There is a certain monotony to traveling longitudinally across Nevada. (Admittedly, one might easily argue that to travel any which way in this state is a bore, but humor me for a bit.) Boundless panoramas of sagebrush and greasewood aside, it doesn’t take much tooling around to notice a recurrent theme to the desert’s topography. Often you’ll start in a flat area, say, a playa, and continue west or east on its plane for some 10 to 15 miles. Then you’ll approach a sloping range of dun-colored mountains, gain anywhere from 5,000 to 8,000 feet of elevation, and drop back down into a level basin. This process repeats itself dozens of times across hundreds of miles, an undulating motif of peaks and troughs that define the landscape and frequently stupefy the navigator. This is basin and range country, and it’s not boring, I swear.
The geologic region known as the Basin and Range Province spans two countries and eleven states, stretching from northeast California to central Utah and spreading south to Mexico’s Baja Norte, Sonora and Chihuahua. All of Nevada is encompassed within its bounds, as well as the entirety of the Great Basin. Characteristic to the province are its serried ranks of north-south-trailing mountain ranges, chunks of lithospheric crust tilted up by innumerable faults striping the hyperextended North American continent. These ranges are separated by broad, flat basins that fill with the erosional dross of the adjacent peaks.

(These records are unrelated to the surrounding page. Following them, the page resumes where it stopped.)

DFT results

According to LDA, fluorite-type PtAl2 has an electronic DOS in a window of about ±0.4 eV centered on the Fermi energy of 0.387 states/eV per atom.
According to PBEsol, Hg incorporated on the Ga sublattice in D03 Fe3Ga (1 in 8) has an electronic DOS in a window of about ±0.4 eV centered on the Fermi energy of 0.992 states/eV per atom, a spin polarization P close to the Fermi level of -29.05 %, a net spin magnetisation per cell of 48.24 Bohr magnetons and a maximum atom-resolved spin moment of 2.455 Bohr magnetons.
According to HISS, Cl incorporated on the C sublattice (next to 6 Zr) in Zr5TiC6 (P-1) (1 in 18) has an electronic DOS in a window of about ±0.4 eV centered on the Fermi energy of 0.122 states/eV per atom.
According to PBEsol, Zn substituting for Ti in B11 TiAu (P4/nmm) (1 in 16) has an electronic DOS in a window of about ±0.4 eV centered on the Fermi energy of 0.674 states/eV per atom.
At the r2SCAN level, Mg3Ta2TiOs6 (Cmmm) shows an electronic DOS in a window of about ±0.4 eV centered on the Fermi energy of 0.707 states/eV per atom, an arithmetic mean of the Voigt and Reuss shear moduli of 99.05 GPa, an E_VRH of 255.8 GPa, a formation energy referenced to the P4/mmm phases of MgTaOs2 and MgTiOs2 of -4.102 meV/atom, a νH of 0.291 and a longitudinal sound speed in the polycrystalline material of 4.774 km s⁻¹.
According to LDA, YSc5C2 (C2/m) has an electronic DOS in a window of about ±0.4 eV centered on the Fermi energy of 1.141 states/eV per atom.
At the optPBE-vdW level, Hf incorporated on the Zr sublattice (site 3 of 7) in Zr7TaC4N4 (Pm) (1 in 21) shows an electronic DOS in a window of about ±0.4 eV centered on the Fermi energy of 0.316 states/eV per atom.
According to r2SCAN, As incorporated on the Se sublattice (next to 4 Cu) in ordered Cu2Te0.5Se2.5 (Pmmn) (1 in 20) has an electronic DOS in a window of about ±0.4 eV centered on the Fermi energy of 0.556 states/eV per atom.
According to r2SCAN, ordered Ag3Si0.5Ge0.5Te4 (Pm) has an electronic DOS in a window of about ±0.4 eV centered on the Fermi energy of 0.507 states/eV per atom and a formation energy referenced to the Pmn21 phases of Ag3SiTe4 and Ag3GeTe4 of 0.246 meV/atom.
According to PBEsol, Pt2AgIrCu4Al12 (Cm) has an electronic DOS in a window of about ±0.4 eV centered on the Fermi energy of 0.201 states/eV per atom and a formation energy referenced to the P3m1 phases of PtAgCu2Al6 and PtIrCu2Al6 of -7.795 meV/atom.
According to N12, Ni incorporated on the Mn sublattice in MnB (I4_1/amd) (1 in 16) has an electronic DOS in a window of about ±0.4 eV centered on the Fermi energy of 0.713 states/eV per atom, a spin polarization P close to the Fermi level of 20.69 %, a net spin magnetisation per cell of 24.94 Bohr magnetons and a maximum atom-resolved spin moment of 1.795 Bohr magnetons.
According to r2SCAN+SOC, a neutral Ar interstitial in Sr2Ag3GaAl4 (P-4m2) (30-atom cell) has an electronic DOS in a window of about ±0.4 eV centered on the Fermi energy of 0.387 states/eV per atom.
According to TM, TiAgCuGa (F-43m) has an electronic DOS in a window of about ±0.4 eV centered on the Fermi energy of 0.542 states/eV per atom.
According to mBEEF, TiNb2As (P1) has an electronic DOS in a window of about ±0.4 eV centered on the Fermi energy of 0.774 states/eV per atom.
At the r2SCAN level, Si substituting for Mo in cubic perovskite BaMoO3 (Pm-3m) (1 in 8) shows an electronic DOS in a window of about ±0.4 eV centered on the Fermi energy of 0.362 states/eV per atom.
According to r2SCAN-L, Ra2VNbO6 (Fm-3m) (remark: not the ground state) has an electronic DOS in a window of about ±0.4 eV centered on the Fermi energy of 0.289 states/eV per atom, a spin polarization P close to the Fermi level of 94.72 % and a maximum atom-resolved spin moment of 1.669 Bohr magnetons.
At the PBEsol level, Pt incorporated on the Co sublattice in cubic Laves phase TiCo2 (1 in 16) shows an electronic DOS in a window of about ±0.4 eV centered on the Fermi energy of 1.403 states/eV per atom.
At the PBEsol level, Sc4BBi2 (I4/mmm) shows an electronic DOS in a window of about ±0.4 eV centered on the Fermi energy of 0.619 states/eV per atom.
At the SCAN+rVV10 level, Ru2Al3 (I4/mmm) shows an electronic DOS in a window of about ±0.4 eV centered on the Fermi energy of 0.280 states/eV per atom.
According to r2SCAN, a neutral Mo-on-Hf antisite defect in ScHfMo4 (F-43m) (24-atom cell) has an electronic DOS in a window of about ±0.4 eV centered on the Fermi energy of 0.659 states/eV per atom.
According to r2SCAN+SOC, a neutral Si vacancy (site 6 of 7) in ordered Si3.5Ge1.5C2 (P1) (28-atom cell) (remark: doubtful: the cell, or its vacuum, may be too small for this result) has an electronic DOS in a window of about ±0.4 eV centered on the Fermi energy of 0.179 states/eV per atom.
At the HSE06 level, Rh3Sn (Pm-3m) shows an electronic DOS in a window of about ±0.4 eV centered on the Fermi energy of 0.570 states/eV per atom.
According to PBEsol, Co3Al (I4/mmm) (remark: doubtful) has an electronic DOS in a window of about ±0.4 eV centered on the Fermi energy of 1.174 states/eV per atom.
According to optPBE-vdW, Nb3Rh (Fm-3m) has an electronic DOS in a window of about ±0.4 eV centered on the Fermi energy of 0.773 states/eV per atom.
According to r2SCAN, Cr2GaC MAX phase (P63/mmc) has an electronic DOS in a window of about ±0.4 eV centered on the Fermi energy of 0.820 states/eV per atom.
At the HSE06 level, O substituting for C (next to 3 Ta and 3 Zr) in Zr2Ta2WC5 (C2/m) (1 in 15) shows an electronic DOS in a window of about ±0.4 eV centered on the Fermi energy of 0.219 states/eV per atom.
According to r2SCAN, I incorporated on the Te sublattice in Ag2ZnGeTe4 (I-42m) (1 in 16) has an electronic DOS in a window of about ±0.4 eV centered on the Fermi energy of 0.183 states/eV per atom.
According to OFR2, Rh5PdSe8 (F222) has an electronic DOS in a window of about ±0.4 eV centered on the Fermi energy of 0.535 states/eV per atom.
According to r2SCAN, GaAl5 (P-6m2) has an electronic DOS in a window of about ±0.4 eV centered on the Fermi energy of 0.351 states/eV per atom.
According to optPBE-vdW, Ta substituting for Nb in NbRh4Al5 (P4/mmm) (1 in 4) has an electronic DOS in a window of about ±0.4 eV centered on the Fermi energy of 0.355 states/eV per atom.
According to vdW-DF3-opt1, a neutral Zr vacancy (3-fold site) in Zr4C3P (R-3m) (32-atom cell) has an electronic DOS in a window of about ±0.4 eV centered on the Fermi energy of 0.278 states/eV per atom.
At the r2SCAN level, Sb incorporated on the Sn sublattice (8-fold site) in Ni6Cu4Sn3Bi (Cm) (1 in 9) (remark: doubtful: the cells may differ in a second way, such as a distortion that only some of them made, so their differences needn't come from the stated change) shows an electronic DOS in a window of about ±0.4 eV centered on the Fermi energy of 0.537 states/eV per atom.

Basin and range topography owes its almost orderly appearance to the tectonic peregrinations of the Pacific Plate. Extending from approximately San Francisco to Tokyo and from Anchorage almost to New Zealand, the Pacific Plate is on a leisurely course headed due northwest, three inches a year, and the North American continent seems reluctant to let it go. As the Pacific Plate shears up and away from the continent, enormous cracks called normal faults split western North America’s crust into roughly parallel blocks, which tilt by their own stupendous weight as one crustal edge slips beneath the other. An upwelling of magma beneath the stretched-thin crust helped to spread these blocks apart—think of the Great Basin’s balloon-like expansion, in which the highest elevations lie at the basin’s center.
Imagine the two plates—North America and Pacific—as abutting pizza slices, pre-cut but not quite separable because the knife didn’t sever the crust all the way, and the cheese coalesced over the boundary. Imagine that, in order to get the pieces apart, you have to prop them up from beneath with your hand (simulating the magmatic bulge underlying the plates). Pulling the Pacific slice away would drag North America’s toppings along with it, stretching out its surface across your hand and possibly causing its cheese to tear, upending the positions of various pepperonis, olives and peppers. It’s a shitty analogy, but now I’ve got you thinking about pizza. Which is good, I guess.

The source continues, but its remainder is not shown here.